### WHAT TO DO
1. Please answer these from the text on the indeterminacy hypothesis:
(a) In the case described, what is the response based on?
(b) Under the first way, what is the response if the content isn't true?
(c) Which symbol stands for the decision about whether or not the verb is factive?
2. List, in order, every clause in the text on the indeterminacy hypothesis that begins with the word "whether".

Two versions of the indeterminacy hypothesis

In the case where the response is based on prior beliefs, there are two ways one might go. The first is to decide whether the content is true and, if it is responde yes; and if it isn’t, respond no. I will refer to this as the wholly discrete hypothesis because all responses are at least intended to be no or yes (though they may be obcured by noise, response biases, etc.). If \(\tau^\text{verb}_n \sim \text{Bernoulli}\left(\pi^\text{verb}_{\text{verb}(n)}\right)\) is the decision about whether or not the verb is factive and \(\tau^\text{context}_n \sim \text{Bernoulli}\left(\pi^\text{context}_{\text{context}(n)}\right)\) is the decision about whether the content is true in the relevant context, then we can describe the intended response \(n\) (again, up to noise) as \(\tau^\text{verb}_n \lor (\tau^\text{verb}_n \rightarrow \tau^\text{context}_n) = \tau^\text{verb}_n \lor \tau^\text{context}_n\). I will refer to this first hypothesis as the wholly discrete model.

### DATA BELOW
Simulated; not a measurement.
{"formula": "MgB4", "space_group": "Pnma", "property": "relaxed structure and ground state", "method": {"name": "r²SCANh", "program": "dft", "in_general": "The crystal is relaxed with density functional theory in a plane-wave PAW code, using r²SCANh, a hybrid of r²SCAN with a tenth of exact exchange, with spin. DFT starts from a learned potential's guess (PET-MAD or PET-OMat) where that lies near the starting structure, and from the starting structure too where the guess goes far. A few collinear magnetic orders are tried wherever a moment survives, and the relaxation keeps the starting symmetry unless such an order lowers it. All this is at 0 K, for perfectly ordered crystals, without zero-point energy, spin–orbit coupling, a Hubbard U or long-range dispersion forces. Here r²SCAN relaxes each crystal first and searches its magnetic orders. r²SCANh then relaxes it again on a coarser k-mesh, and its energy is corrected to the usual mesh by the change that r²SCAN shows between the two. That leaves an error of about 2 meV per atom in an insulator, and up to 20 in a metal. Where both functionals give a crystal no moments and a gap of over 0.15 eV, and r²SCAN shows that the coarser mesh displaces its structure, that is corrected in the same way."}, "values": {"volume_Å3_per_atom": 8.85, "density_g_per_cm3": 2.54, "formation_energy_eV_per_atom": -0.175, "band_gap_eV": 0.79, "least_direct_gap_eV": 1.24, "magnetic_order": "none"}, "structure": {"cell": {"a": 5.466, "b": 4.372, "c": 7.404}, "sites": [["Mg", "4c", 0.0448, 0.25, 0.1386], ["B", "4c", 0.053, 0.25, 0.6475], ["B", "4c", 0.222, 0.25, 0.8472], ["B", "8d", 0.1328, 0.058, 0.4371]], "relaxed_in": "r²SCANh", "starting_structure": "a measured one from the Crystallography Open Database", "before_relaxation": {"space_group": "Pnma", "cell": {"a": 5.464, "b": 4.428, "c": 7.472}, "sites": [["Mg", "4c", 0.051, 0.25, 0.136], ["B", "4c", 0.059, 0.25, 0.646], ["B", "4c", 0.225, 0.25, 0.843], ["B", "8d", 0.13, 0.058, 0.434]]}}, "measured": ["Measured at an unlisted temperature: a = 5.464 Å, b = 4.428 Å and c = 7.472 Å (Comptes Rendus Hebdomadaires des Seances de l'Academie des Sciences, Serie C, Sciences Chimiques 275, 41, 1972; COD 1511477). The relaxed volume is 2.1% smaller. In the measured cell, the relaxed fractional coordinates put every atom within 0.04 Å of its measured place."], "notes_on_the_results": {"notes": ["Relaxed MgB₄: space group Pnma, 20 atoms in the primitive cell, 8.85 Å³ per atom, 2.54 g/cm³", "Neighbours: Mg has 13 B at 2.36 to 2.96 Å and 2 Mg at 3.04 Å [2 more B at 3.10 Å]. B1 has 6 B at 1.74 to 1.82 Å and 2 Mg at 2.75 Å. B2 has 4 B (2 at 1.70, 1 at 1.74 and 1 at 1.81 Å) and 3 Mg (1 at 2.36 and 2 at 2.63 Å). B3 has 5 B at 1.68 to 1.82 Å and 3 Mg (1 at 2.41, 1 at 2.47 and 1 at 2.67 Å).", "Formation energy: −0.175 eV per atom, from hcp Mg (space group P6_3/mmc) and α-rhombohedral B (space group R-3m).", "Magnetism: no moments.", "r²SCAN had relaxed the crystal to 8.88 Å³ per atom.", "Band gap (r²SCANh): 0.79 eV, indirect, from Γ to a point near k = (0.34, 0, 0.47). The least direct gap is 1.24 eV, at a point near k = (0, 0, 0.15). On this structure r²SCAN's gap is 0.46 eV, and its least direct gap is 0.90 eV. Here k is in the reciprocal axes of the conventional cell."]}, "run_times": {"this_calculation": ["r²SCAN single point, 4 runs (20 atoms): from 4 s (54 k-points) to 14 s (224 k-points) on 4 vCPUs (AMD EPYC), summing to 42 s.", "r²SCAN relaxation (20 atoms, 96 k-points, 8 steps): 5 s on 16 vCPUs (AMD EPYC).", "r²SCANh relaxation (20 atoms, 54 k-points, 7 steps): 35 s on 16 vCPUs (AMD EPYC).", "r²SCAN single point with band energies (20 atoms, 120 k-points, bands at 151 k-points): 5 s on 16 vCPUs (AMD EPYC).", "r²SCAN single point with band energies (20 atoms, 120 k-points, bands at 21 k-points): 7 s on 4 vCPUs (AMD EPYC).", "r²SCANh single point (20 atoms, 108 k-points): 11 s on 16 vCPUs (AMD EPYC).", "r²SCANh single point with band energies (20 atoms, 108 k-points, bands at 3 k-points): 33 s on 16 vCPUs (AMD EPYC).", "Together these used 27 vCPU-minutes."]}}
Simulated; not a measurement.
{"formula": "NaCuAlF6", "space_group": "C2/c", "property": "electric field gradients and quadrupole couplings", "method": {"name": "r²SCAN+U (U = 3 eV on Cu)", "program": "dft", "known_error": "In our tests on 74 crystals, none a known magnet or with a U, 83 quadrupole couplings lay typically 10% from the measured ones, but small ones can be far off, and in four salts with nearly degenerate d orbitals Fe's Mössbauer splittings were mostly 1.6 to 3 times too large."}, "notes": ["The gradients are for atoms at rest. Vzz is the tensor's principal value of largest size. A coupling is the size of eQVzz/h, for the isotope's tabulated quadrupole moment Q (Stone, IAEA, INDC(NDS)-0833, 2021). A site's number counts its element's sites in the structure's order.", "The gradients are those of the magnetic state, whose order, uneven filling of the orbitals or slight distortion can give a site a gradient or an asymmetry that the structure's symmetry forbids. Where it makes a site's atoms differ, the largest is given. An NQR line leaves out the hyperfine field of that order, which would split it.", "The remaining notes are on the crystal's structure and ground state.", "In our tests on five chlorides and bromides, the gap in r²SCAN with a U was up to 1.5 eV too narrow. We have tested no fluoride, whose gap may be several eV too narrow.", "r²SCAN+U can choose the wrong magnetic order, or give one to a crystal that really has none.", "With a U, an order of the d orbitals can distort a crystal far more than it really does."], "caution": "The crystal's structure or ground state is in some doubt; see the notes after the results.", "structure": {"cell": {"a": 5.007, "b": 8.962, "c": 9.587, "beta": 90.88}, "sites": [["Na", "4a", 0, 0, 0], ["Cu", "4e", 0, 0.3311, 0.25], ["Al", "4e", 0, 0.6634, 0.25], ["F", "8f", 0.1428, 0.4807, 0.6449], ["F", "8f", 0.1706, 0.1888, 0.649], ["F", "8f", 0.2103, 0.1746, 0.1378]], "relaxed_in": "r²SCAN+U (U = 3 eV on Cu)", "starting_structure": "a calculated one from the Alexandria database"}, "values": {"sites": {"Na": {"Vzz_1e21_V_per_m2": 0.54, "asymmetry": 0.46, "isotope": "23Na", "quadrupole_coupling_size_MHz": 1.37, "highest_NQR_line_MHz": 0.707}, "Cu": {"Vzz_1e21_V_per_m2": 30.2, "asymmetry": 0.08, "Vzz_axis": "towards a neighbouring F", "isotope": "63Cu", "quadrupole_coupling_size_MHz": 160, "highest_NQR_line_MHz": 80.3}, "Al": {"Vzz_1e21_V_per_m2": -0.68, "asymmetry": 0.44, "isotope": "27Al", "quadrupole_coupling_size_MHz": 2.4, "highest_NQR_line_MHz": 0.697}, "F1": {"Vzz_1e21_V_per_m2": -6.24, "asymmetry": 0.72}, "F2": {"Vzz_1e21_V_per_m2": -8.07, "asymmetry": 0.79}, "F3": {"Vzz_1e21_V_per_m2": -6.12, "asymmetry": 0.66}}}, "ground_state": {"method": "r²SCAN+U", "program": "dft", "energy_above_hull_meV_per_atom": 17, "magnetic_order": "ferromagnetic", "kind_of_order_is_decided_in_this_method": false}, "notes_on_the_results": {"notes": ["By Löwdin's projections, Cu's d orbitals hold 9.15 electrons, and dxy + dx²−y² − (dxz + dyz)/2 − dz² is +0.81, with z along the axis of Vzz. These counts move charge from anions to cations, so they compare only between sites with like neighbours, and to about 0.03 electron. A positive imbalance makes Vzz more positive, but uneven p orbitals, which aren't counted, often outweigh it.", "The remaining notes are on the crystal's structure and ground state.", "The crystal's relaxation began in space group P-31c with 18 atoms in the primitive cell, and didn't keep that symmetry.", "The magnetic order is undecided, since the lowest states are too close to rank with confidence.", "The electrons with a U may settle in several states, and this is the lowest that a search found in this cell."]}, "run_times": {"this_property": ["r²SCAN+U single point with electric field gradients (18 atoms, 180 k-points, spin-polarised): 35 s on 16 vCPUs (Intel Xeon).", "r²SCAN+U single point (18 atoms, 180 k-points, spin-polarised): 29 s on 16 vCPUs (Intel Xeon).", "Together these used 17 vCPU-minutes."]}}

### EXPECTED RESULTS
1.
(a) Prior beliefs
(b) No
(c) \(\tau^\text{verb}_n\)

2.
- whether the content is true
- whether or not the verb is factive
- whether the content is true in the relevant context